Can Federer do what tennis legends Jimmy Connors, John McEnroe, and Pete Sampras couldn't, Win at Roland Garros?
So, how did I come to such a conclusion when the king of clay, Rafael Nadal, currently has Federer’s number on the red dirt? It’s quite simple, Federer is adapting and improving on the clay each and every year that passes. Federer, unlike many of the players mentioned above, has proven that he can win regularly on clay and consistently defeat even the best clay court players in the world…except, of course that fighting bulldog, Rafael Nadal, at least so far. However, Federer's confidence and clay court prowess is growing with each clay court tournament he enters and this is not good news for the rest of the field including Mr. Nadal, who I think will go down to Federer at the French in an easy four set final.
Rafael Nadal is currently the king of the dirt ballers.
Federer’s clay court record the past two years has been impressive, considering how little he plays on the dirt compared to some of the clay court specialists. In 2005 Federer played a total of only three clay court tournaments, whereas the 2005 French Open Champion Nadal played 11. Just think how much better Federer would be if he devoted more of his time to playing on the clay.
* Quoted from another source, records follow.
Relaxed crystal structures

Li6SrRh (R-3m), relaxed in r2SCAN:
{"group": "R-3m", "cell": {"a": 4.463, "c": 29.973}, "sites": [["Rh", "3a", 0, 0, 0], ["Sr", "3b", 0, 0, 0.5], ["Li", "6c", 0, 0, 0.0825], ["Li", "6c", 0, 0, 0.2816], ["Li", "6c", 0, 0, 0.363]]}

Li6SrSi (R-3m), relaxed in r2SCAN:
{"group": "R-3m", "cell": {"a": 4.462, "c": 31.034}, "sites": [["Si", "3a", 0, 0, 0], ["Sr", "3b", 0, 0, 0.5], ["Li", "6c", 0, 0, 0.0833], ["Li", "6c", 0, 0, 0.2857], ["Li", "6c", 0, 0, 0.3635]]}

SrRhPb3 (I4mm), relaxed in r2SCAN:
{"group": "I4mm", "cell": {"a": 5.03, "c": 11.252}, "sites": [["Sr", "2a", 0, 0, 0], ["Rh", "2a", 0, 0, 0.3391], ["Pb", "2a", 0, 0, 0.5699], ["Pb", "4b", 0, 0.5, 0.2501]]}

SrRhPb3 (I4mm), relaxed in PBEsol:
{"group": "I4mm", "cell": {"a": 4.989, "c": 11.165}, "sites": [["Sr", "2a", 0, 0, 0], ["Rh", "2a", 0, 0, 0.3403], ["Pb", "2a", 0, 0, 0.5717], ["Pb", "4b", 0, 0.5, 0.251]]}

SrRh3Pb5 (P6/mmm), relaxed in r2SCAN:
{"group": "P6/mmm", "cell": {"a": 5.622, "c": 8.592}, "sites": [["Sr", "1a", 0, 0, 0], ["Rh", "3g", 0.5, 0, 0.5], ["Pb", "1b", 0, 0, 0.5], ["Pb", "4h", "1/3", "2/3", 0.2325]]}

SrRh3Tl5 (P6/mmm), relaxed in r2SCAN:
{"group": "P6/mmm", "cell": {"a": 5.554, "c": 8.265}, "sites": [["Sr", "1a", 0, 0, 0], ["Rh", "3g", 0.5, 0, 0.5], ["Tl", "1b", 0, 0, 0.5], ["Tl", "4h", "1/3", "2/3", 0.221]]}

SrRhTl3 (I4mm), relaxed in r2SCAN:
{"group": "I4mm", "cell": {"a": 5.277, "c": 10.022}, "sites": [["Sr", "2a", 0, 0, 0], ["Rh", "2a", 0, 0, 0.3021], ["Tl", "2a", 0, 0, 0.5671], ["Tl", "4b", 0, 0.5, 0.263]]}

SrRhTl3 (Pm-3m), relaxed in r2SCAN:
{"group": "Pm-3m", "cell": {"a": 5.251}, "sites": [["Sr", "1a", 0, 0, 0], ["Rh", "1b", 0.5, 0.5, 0.5], ["Tl", "3c", 0, 0.5, 0.5]]}

SrRhTl6 (P4/mmm), relaxed in r2SCAN:
{"group": "P4/mmm", "cell": {"a": 4.747, "c": 10.205}, "sites": [["Sr", "1a", 0, 0, 0], ["Rh", "1b", 0, 0, 0.5], ["Tl", "2h", 0.5, 0.5, 0.1435], ["Tl", "4i", 0, 0.5, 0.3463]]}

SrRhBi3 (I4mm), relaxed in r2SCAN:
{"group": "I4mm", "cell": {"a": 5.168, "c": 11.078}, "sites": [["Sr", "2a", 0, 0, 0], ["Rh", "2a", 0, 0, 0.321], ["Bi", "2a", 0, 0, 0.5605], ["Bi", "4b", 0, 0.5, 0.2401]]}

SrRhPb3 (P-6m2), relaxed in PBEsol:
{"group": "P-6m2", "cell": {"a": 6.476, "c": 3.891}, "sites": [["Sr", "1a", 0, 0, 0], ["Rh", "1c", "1/3", "2/3", 0], ["Pb", "3k", 0.5054, 0.4946, 0.5]]}

Sr2RhTl7 (P4mm), relaxed in r2SCAN:
{"group": "P4mm", "cell": {"a": 4.871, "c": 12.621}, "sites": [["Tl", "2c", 0.5, 0, 0], ["Rh", "1a", 0, 0, 0.0922], ["Tl", "1a", 0, 0, 0.3008], ["Sr", "1b", 0.5, 0.5, 0.2106], ["Tl", "2c", 0.5, 0, 0.4636], ["Tl", "1b", 0.5, 0.5, 0.6162], ["Tl", "1b", 0.5, 0.5, 0.8462], ["Sr", "1a", 0, 0, 0.7485]]}

SrRhPb3 (P4/nmm), relaxed in PBEsol:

I personally think it would be in Federer’s interest to add a couple more warm up tournaments on the red clay before the French since he has proven the longer he plays on it, the better he adapts.
So let’s look at the facts. It appears Federer is progressing rapidly with each passing year of the clay court season. He has won three clay court tournaments the previous three years, not bad for a part-time clay courter. Not only has Federer, who many do not think of as a dirt baller, won the Hamburg clay court title the last two years, but Federer also has had impressive wins against several former French Open Champions and former Finalists, defeating many of the so-called clay court specialists along the way.
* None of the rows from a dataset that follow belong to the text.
Relaxed structures: WTa3O8

A uniaxial stress strained WTa3O8 along [100]. Positive strain is tensile. Indices refer to the conventional cell of the ordered crystal (Pmmm). On the tetragonal axes of the simpler crystal in which Ta and W aren't told apart, [100] is of the type <001>. The atoms and the rest of the lattice relaxed, so that the only stress is the imposed one.

WTa3O8 (Pmmm), -1.6% uniaxial strain along [100], relaxed in PBE (VASP):
{"group": "Pmmm", "cell": {"a": 2.8, "b": 7.093, "c": 7.107}, "sites": [["O", "2m", 0, 0.2843, 0], ["O", "2n", 0, 0.217, 0.5], ["O", "2s", 0.5, 0, 0.214], ["O", "2t", 0.5, 0.5, 0.2853], ["Ta", "1a", 0, 0, 0], ["Ta", "1d", 0.5, 0, 0.5], ["Ta", "1f", 0.5, 0.5, 0], ["W", "1g", 0, 0.5, 0.5]]}

WTa3O8 (Pmmm), -0.8% uniaxial strain along [100], relaxed in PBE (VASP):
{"group": "Pmmm", "cell": {"a": 2.823, "b": 7.078, "c": 7.092}, "sites": [["O", "2m", 0, 0.2849, 0], ["O", "2n", 0, 0.216, 0.5], ["O", "2s", 0.5, 0, 0.2134], ["O", "2t", 0.5, 0.5, 0.2858], ["Ta", "1a", 0, 0, 0], ["Ta", "1d", 0.5, 0, 0.5], ["Ta", "1f", 0.5, 0.5, 0], ["W", "1g", 0, 0.5, 0.5]]}

WTa3O8 (Pmmm), +0.8% uniaxial strain along [100], relaxed in PBE (VASP):
{"group": "Pmmm", "cell": {"a": 2.868, "b": 7.046, "c": 7.06}, "sites": [["O", "2m", 0, 0.2864, 0], ["O", "2n", 0, 0.2142, 0.5], ["O", "2s", 0.5, 0, 0.2119], ["O", "2t", 0.5, 0.5, 0.2868], ["Ta", "1a", 0, 0, 0], ["Ta", "1d", 0.5, 0, 0.5], ["Ta", "1f", 0.5, 0.5, 0], ["W", "1g", 0, 0.5, 0.5]]}

WTa3O8 (Pmmm), +1.6% uniaxial strain along [100], relaxed in PBE (VASP):
{"group": "Pmmm", "cell": {"a": 2.891, "b": 7.029, "c": 7.044}, "sites": [["O", "2m", 0, 0.2872, 0], ["O", "2n", 0, 0.2133, 0.5], ["O", "2s", 0.5, 0, 0.211], ["O", "2t", 0.5, 0.5, 0.2873], ["Ta", "1a", 0, 0, 0], ["Ta", "1d", 0.5, 0, 0.5], ["Ta", "1f", 0.5, 0.5, 0], ["W", "1g", 0, 0.5, 0.5]]}

WTa3O8 (Pmmm), +1.6% uniaxial strain along [100], other dimensions held, relaxed in PBE (VASP):
{"group": "Pmmm", "cell": {"a": 2.891, "b": 7.063, "c": 7.076}, "sites": [["O", "2m", 0, 0.287, 0], ["O", "2n", 0, 0.2134, 0.5], ["O", "2s", 0.5, 0, 0.2111], ["O", "2t", 0.5, 0.5, 0.2872], ["Ta", "1a", 0, 0, 0], ["Ta", "1d", 0.5, 0, 0.5], ["Ta", "1f", 0.5, 0.5, 0], ["W", "1g", 0, 0.5, 0.5]]}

Roger Federer seems to be improving with each clay tournament he plays.
Since 2003, Federer has had clay court wins over former French Open champions Carlos Moya (1998 champion), Juan Carlos Ferrero (2003 Champion), and Gaston Guadio (2004 Champion). He has also defeated top 10 ranked players and clay court specialists Guillermo Coria (2004 Finalist), Tommy Robredo, Fernando Gonzalez, and David Ferrer. This year, Federer reached the final of his first clay court tournament, losing to Nadal in a close four setter and he came oh so close to beating Nadal in Rome last week.
Observing Federer the past few years, I have seen a man who is not only the most dominant player in men’s tennis, but a true student of the game. Federer is a man who seems to value his place in tennis history and he has a desire to go down as the best all court player the game has ever seen. And, from my vantage point, he's not far away.
Some might not agree, but I think Federer’s game is primed and ready to take his first clay court grand slam title in 2006. I also think he will follow by winning Wimbledon and the U.S. Open to close out the greatest feat of all, the same year Grand Slam! It would be an incredible feat, which is why I said I would need a very thick tree limb to climb out on. Right or wrong, it should be fun watching.